To do> According to the court order on the FDCPA claim, which motion is granted in the conclusion, and what ECF number does it carry?

Excerpt>
____
Incidentally, the argument made by the debt collector in McCartney was that FDCPA did not apply because the plaintiff could not prove that the debt was invalid. See 970 F.2d at 47. It was already assumed that an abusive attempt to collect an invalid debt was actionable. The only question was whether an abusive attempt to collect a valid debt is also actionable. It is, because "'debt' is defined as 'any obligation or alleged obligation of the consumer to pay money.'" Id. (quoting 15 U.S.C. § 1692a(5)).

There is indeed an additional requirement to the definition of "debt" that is dispositive in this case. The statute defines "debt" as "any obligation or alleged obligation of a consumer to pay money arising out of a transaction in which the money, property, insurance, or services which are the subject of the transaction are primarily for personal, family, or household purposes, whether or not such obligation has been reduced to judgment." 15 U.S.C. § 1692a(5). There is no dispute that the "any obligation or alleged obligation" language makes the validity of the underlying debt irrelevant. Summit argues that because a civil judgment (or, as in this case, an alleged civil judgment) does not "aris[e] out of a transaction in which the money, property, insurance, or services which are the subject of the transaction are primarily for personal, family, or household purposes," it is not a "debt" under FDCPA. The Court agrees. The Ninth Circuit has expressly rejected that a civil judgment constitutes a "debt" under FDCPA. See Turner v. Cook, 362 F.3d 1219, 1226-28 (9th Cir.) (holding that even where a civil tort judgment arises out of business-related conduct, it does not qualify as a "debt" under § 1692a(5)), cert. denied, 543 U.S. 987 (2004). Because the validity of the alleged judgment debt is irrelevant, Baker, 677 F.2d at 777, the alleged judgment debt here is not a "debt" under the statute. The Court will therefore dismiss the FDCPA claim.

With the FDCPA claim dismissed, the only claim remaining is for invasion of privacy under state law. But Plaintiff does not invoke diversity jurisdiction or plead facts indicating it is appropriate. The Court will therefore decline jurisdiction over the state law claim.

CONCLUSION

IT IS HEREBY ORDERED that the Motion to Dismiss (ECF No. 12) is GRANTED.

IT IS FURTHER ORDERED that the Clerk shall enter judgment and close the case.

IT IS SO ORDERED.

ROBERT C. JONES

United States District Judge


Summaries of

Luna v. Summit Collection Servs.

UNITED STATES DISTRICT COURT DISTRICT OF NEVADA
Oct 13, 2011
3:11-cv-00264-RCJ-WGC (D. Nev. Oct. 13, 2011)
____
Data section>
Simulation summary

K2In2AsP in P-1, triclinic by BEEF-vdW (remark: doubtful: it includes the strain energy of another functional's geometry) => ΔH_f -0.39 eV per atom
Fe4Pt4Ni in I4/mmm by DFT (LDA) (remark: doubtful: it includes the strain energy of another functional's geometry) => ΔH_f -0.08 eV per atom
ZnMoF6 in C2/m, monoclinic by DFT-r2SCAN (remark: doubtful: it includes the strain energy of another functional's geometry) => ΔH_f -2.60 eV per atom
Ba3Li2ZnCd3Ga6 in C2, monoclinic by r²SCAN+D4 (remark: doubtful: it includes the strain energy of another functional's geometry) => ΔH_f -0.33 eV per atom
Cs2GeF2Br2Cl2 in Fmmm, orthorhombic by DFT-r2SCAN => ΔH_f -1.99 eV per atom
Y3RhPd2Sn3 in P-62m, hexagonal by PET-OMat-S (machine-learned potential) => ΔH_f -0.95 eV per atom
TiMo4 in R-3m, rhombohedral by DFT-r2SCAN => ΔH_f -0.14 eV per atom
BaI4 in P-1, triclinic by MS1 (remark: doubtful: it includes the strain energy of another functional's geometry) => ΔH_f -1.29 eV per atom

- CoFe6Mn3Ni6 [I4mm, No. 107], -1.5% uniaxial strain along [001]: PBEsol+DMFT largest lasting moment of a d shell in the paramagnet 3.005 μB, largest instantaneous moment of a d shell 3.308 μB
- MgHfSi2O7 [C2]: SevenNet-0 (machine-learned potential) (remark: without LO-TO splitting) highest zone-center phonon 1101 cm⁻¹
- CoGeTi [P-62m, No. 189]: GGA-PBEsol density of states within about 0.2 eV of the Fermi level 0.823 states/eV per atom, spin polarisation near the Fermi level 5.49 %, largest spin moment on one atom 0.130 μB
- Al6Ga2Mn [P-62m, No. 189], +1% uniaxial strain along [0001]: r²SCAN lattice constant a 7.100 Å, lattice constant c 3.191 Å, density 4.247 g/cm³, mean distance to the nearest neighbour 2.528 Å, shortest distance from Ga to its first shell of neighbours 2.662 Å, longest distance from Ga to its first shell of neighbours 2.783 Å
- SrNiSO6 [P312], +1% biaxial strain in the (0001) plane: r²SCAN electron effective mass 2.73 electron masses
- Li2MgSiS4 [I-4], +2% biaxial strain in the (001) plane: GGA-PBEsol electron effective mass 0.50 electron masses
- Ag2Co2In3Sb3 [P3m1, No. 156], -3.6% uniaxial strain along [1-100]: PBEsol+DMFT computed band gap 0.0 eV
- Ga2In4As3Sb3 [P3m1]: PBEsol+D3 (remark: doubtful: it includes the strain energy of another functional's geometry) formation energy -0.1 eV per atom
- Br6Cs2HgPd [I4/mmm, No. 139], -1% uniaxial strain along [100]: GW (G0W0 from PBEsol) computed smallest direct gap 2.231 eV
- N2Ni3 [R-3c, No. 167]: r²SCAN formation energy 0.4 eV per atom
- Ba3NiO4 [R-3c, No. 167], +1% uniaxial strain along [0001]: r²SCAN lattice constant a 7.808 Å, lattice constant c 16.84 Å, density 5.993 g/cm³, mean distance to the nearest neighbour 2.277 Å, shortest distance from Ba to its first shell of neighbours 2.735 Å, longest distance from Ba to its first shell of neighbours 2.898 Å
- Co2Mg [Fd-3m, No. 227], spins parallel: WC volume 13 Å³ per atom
____
Result of the task> The Motion to Dismiss, ECF No. 12.